Ask people what they thought an excavator did and they would most likely say they dug trenches. Modern excavators do far more than that; in fact, they are one of the most important units of heavy equipment on a demolition site. Excavators are also some of the primary units of equipment in mining, although the machinery itself bears a passing resemblance to your basic construction excavator – nevertheless, they are still excavators.
Training to become an excavator operator is fairly straightforward, however, it is recommended you learn to operate a variety of different heavy equipment. This broadens your work opportunities whilst giving you a better understanding of how heavy equipment works. Excavators are actually simple machines when it comes to their constructions. The equipment houses an operator’s cab that sits on tracks. The digging arm extends forward with the digging motion being towards the operator. Learning to operate this equipment then is based on an understanding of what each of the levers and pedals does and learning to coordinate your hands, feet, and eyes. Add in workplace safety training and you’re ready for employment.

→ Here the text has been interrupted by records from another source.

DFT results

Within DD-r2SCANH, substitutional bromine on the chlorine site in Ac2NOCl (space group P3m1, No. 156) (substitution level 1/9) is found to have a computed widest gap near the Fermi level of 3.490 eV and a computed gap between filled and empty levels of 3.490 eV.

Within vdW-DF-cx, Pb3Ti2SnO9 (space group Pmm2, No. 25) is found to have a computed widest gap near the Fermi level of 1.855 eV and a computed gap between filled and empty levels of 1.855 eV.

Substitutional nickel on the iron site in tavorite FeSO4F (space group C2/c, No. 15) (substitution level 1/4) was studied in r2SCAN+rVV10 (remark: not the ground state), where its computed widest gap near the Fermi level equals 0.952 eV and its computed gap between filled and empty levels equals 0.165 eV.

Within HSE06 hybrid DFT, W substituting for Si in β-Y2Si2O7 (space group C2/m) (1 in 6) is found to have a computed widest gap near the Fermi level of 3.752 eV, a computed gap between filled and empty levels of 2.516 eV, a net spin moment of the cell of 2 μB and a largest spin moment on one atom of 0.927 μB.

Within r2SCAN50, CsAuNH3 (space group C2/c, No. 15) is found to have a computed widest gap near the Fermi level of 2.448 eV and a computed gap between filled and empty levels of 2.448 eV.

Within HSE03, substitutional tantalum on the nickel site in Ba3NiO4 (space group R-3c, No. 167) (substitution level 1/4) is found to have a computed widest gap near the Fermi level of 0.914 eV, a computed gap between filled and empty levels of 0.717 eV, a net spin moment of the cell of 5 μB and a largest spin moment on one atom of 1.530 μB.

A neutral magnesium-on-cadmium antisite (site 1 of 2) in Mg3Cd3Zn2O8 (space group Amm2, No. 38) (calculated in a cell of 32 atoms) was studied in DD-r2SCANH, where its computed widest gap near the Fermi level equals 2.920 eV and its computed gap between filled and empty levels equals 2.920 eV.

Substitutional indium on the arsenic site in GeAs2Te4 (space group R-3m, No. 166) (substitution level 1/8) was studied in HSE06 hybrid DFT, where its computed widest gap near the Fermi level equals 0.387 eV and its computed gap between filled and empty levels equals 0.387 eV.

Substitutional germanium on the phosphorus site (site 1 of 4) in Al8P5Sb3 (space group Amm2, No. 38) (substitution level 1/20) was studied in DFT-LDA, where its computed widest gap near the Fermi level equals 0.634 eV and its computed gap between filled and empty levels equals 0.000 eV.

Be substituting for Ge in GeS2 (space group P42/nmc) (1 in 8) was studied in HSE06+D3(BJ), where its computed widest gap near the Fermi level equals 2.162 eV and its computed gap between filled and empty levels equals 0.000 eV. Measurements on undoped GeS2 (phase not stated) find a band gap of 3.4 eV.

Substitutional zirconium on the zinc site in chalcopyrite ZnSnP2 (substitution level 1/10) was studied in GGA-PBEsol, where its computed widest gap near the Fermi level equals 0.704 eV and its computed gap between filled and empty levels equals 0.000 eV. In experiments on undoped ZnSnP2 (I-42d), the band gap is 1.45 eV (298 K).

Substitutional sulfur on the oxygen site in double perovskite Sr2AlNbO6 (substitution level 1/24) was studied in HSE06 hybrid DFT, where its computed widest gap near the Fermi level equals 3.998 eV and its computed gap between filled and empty levels equals 3.998 eV.

Substitutional molybdenum on the tantalum site in 1:2 ordered perovskite Ba3MgTa2O9 (substitution level 1/6) was studied in HSE06 hybrid DFT, where its computed widest gap near the Fermi level equals 2.110 eV, its computed gap between filled and empty levels equals 1.782 eV and its net spin moment of the cell equals 1 μB.

Substitutional tin on the niobium site in CsNbCl6 (space group R-3m, No. 166) (substitution level 1/4) was studied in PBE0, where its computed widest gap near the Fermi level equals 2.862 eV, its computed gap between filled and empty levels equals 0.993 eV, its net spin moment of the cell equals 1 μB and its largest spin moment on one atom equals 0.115 μB.

Substitutional lanthanum on the barium site in Ba2PbB6O12 (space group R-3, No. 148) (substitution level 1/4) was studied in r2SCAN+rVV10, where its computed widest gap near the Fermi level equals 3.676 eV and its computed gap between filled and empty levels equals 0.000 eV.

Within GW (G0W0@HSE06), thortveitite-type In2Si2O7 is found to have a computed widest gap near the Fermi level of 5.801 eV and a computed gap between filled and empty levels of 5.801 eV.

Within HSE06 hybrid DFT, a neutral arsenic monovacancy in GaAl2P2As (space group Cm, No. 8) (calculated in a cell of 36 atoms) is found to have a computed widest gap near the Fermi level of 1.249 eV and a computed gap between filled and empty levels of 0.000 eV.

Within HSE06 hybrid DFT, Ga3As2Sb (space group P-4m2, No. 115) is found to have a computed widest gap near the Fermi level of 0.792 eV and a computed gap between filled and empty levels of 0.792 eV.

Within TPSS, neutral interstitial hydrogen in ZnAs2 (space group I4122, No. 98) (calculated in a cell of 24 atoms) is found to have a computed widest gap near the Fermi level of 0.400 eV and a computed gap between filled and empty levels of 0.000 eV. In the lab, undoped ZnAs2 (monoclinic, P21/c) shows a band gap of 1.05 eV (exciton optical spectroscopy).

Within r2SCAN+D3(BJ), substitutional cadmium on the aluminum site in AlSnO3 (space group P-31m, No. 162) (substitution level 1/6) is found to have a computed widest gap near the Fermi level of 2.115 eV and a computed gap between filled and empty levels of 0.000 eV.

Substitutional copper on the silver site (site 1 of 2) in Ag2HgBr2I2 (space group C2, No. 5) (substitution level 1/10) was studied in BEEF-vdW, where its computed widest gap near the Fermi level equals 1.042 eV and its computed gap between filled and empty levels equals 1.042 eV.

Sc7NiI12 (space group R-3, No. 148) was studied in HSE06 hybrid DFT (remark: doubtful), where its computed widest gap near the Fermi level equals 1.042 eV.

Hf2ZrS2Se4 (space group P-3m1) was studied in RS-DDH, where its computed widest gap near the Fermi level equals 0.918 eV and its computed gap between filled and empty levels equals 0.918 eV.

Within B3PW91, substitutional chlorine on the fluorine site in CsIF6 (space group R-3, No. 148) (substitution level 1/18) is found to have a computed widest gap near the Fermi level of 5.140 eV and a computed gap between filled and empty levels of 5.140 eV.

Within HSE06 hybrid DFT, substitutional iodine on the sulfur site (next to 2 Cu and 2 Pt) in Pt2CuS4 (space group P-1, No. 2) (substitution level 1/24) is found to have a computed widest gap near the Fermi level of 0.875 eV and a computed gap between filled and empty levels of 0.000 eV.

Substitutional iodine on the tellurium site (site 3 of 7) in W3MoSeTe7 (space group P3m1, No. 156) (substitution level 1/21) was studied in HSE06 hybrid DFT, where its computed widest gap near the Fermi level equals 0.988 eV and its computed gap between filled and empty levels equals 0.000 eV.

MgAg2SnSe4 (space group I-42m, No. 121) was studied in PBEsol+D3, where its computed widest gap near the Fermi level equals 0.335 eV and its computed gap between filled and empty levels equals 0.000 eV.

Within HSE06 hybrid DFT, In3Ga2AlAs6 (space group Pm, No. 6) is found to have a computed widest gap near the Fermi level of 0.703 eV and a computed gap between filled and empty levels of 0.703 eV.

Substitutional bromine on the selenium site (next to 2 Bi and 1 Sb) in BiSbSe2Te (space group P-1, No. 2) (substitution level 1/12) was studied in MS-PBEl, where its computed widest gap near the Fermi level equals 0.659 eV and its computed gap between filled and empty levels equals 0.000 eV. Experiment gives undoped BiSbSe2Te (alloy, R-3m) a band gap of 0.26 eV (5 K, onset of infrared transmittance).

Substitutional niobium on the zinc site in gahnite (ZnAl2O4) (substitution level 1/8) was studied in HSE06 hybrid DFT (remark: doubtful: the moment doesn't fit the electron count, so bands are partly filled on this k-mesh), where its computed widest gap near the Fermi level equals 4.306 eV, its computed gap between filled and empty levels equals 0.000 eV, its net spin moment of the cell equals 2.75 μB and its largest spin moment on one atom equals 1.942 μB.

Substitutional sodium on the molybdenum site (6-fold site) in beta′-MoO3 (substitution level 1/8) was studied in HSE06 hybrid DFT (remark: doubtful: the cell isn't fully relaxed), where its computed widest gap near the Fermi level equals 2.411 eV, its computed gap between filled and empty levels equals 2.411 eV, its net spin moment of the cell equals 3 μB and its largest spin moment on one atom equals 1.440 μB. When undoped MoO3 (α, orthorhombic) is measured, the band gap is 3.0 eV (bulk, approximate value).

Substitutional cadmium on the indium site in Y2ScInN4 (space group Pmm2, No. 25) (substitution level 1/4) was studied in optB88-vdW (remark: doubtful: the moment doesn't fit the electron count, so bands are partly filled on this k-mesh), where its computed widest gap near the Fermi level equals 0.696 eV and its computed gap between filled and empty levels equals 0.000 eV.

That training only takes three weeks to complete (and includes instruction on a range of equipment). Once you have completed your excavator operator training you will be proficient in a number of different machines, including bulldozers, graders, loaders and of course, excavators. You can then look for employment where your skills can be refined and where you can learn to use many of the different attachments that an excavator can use.
Like the idea of working as an excavator operator? Can you spare three weeks to undertake the training? If you can answer “yes” to those two questions, then you’re well on the way to an exciting and well-paid career as an excavator operator.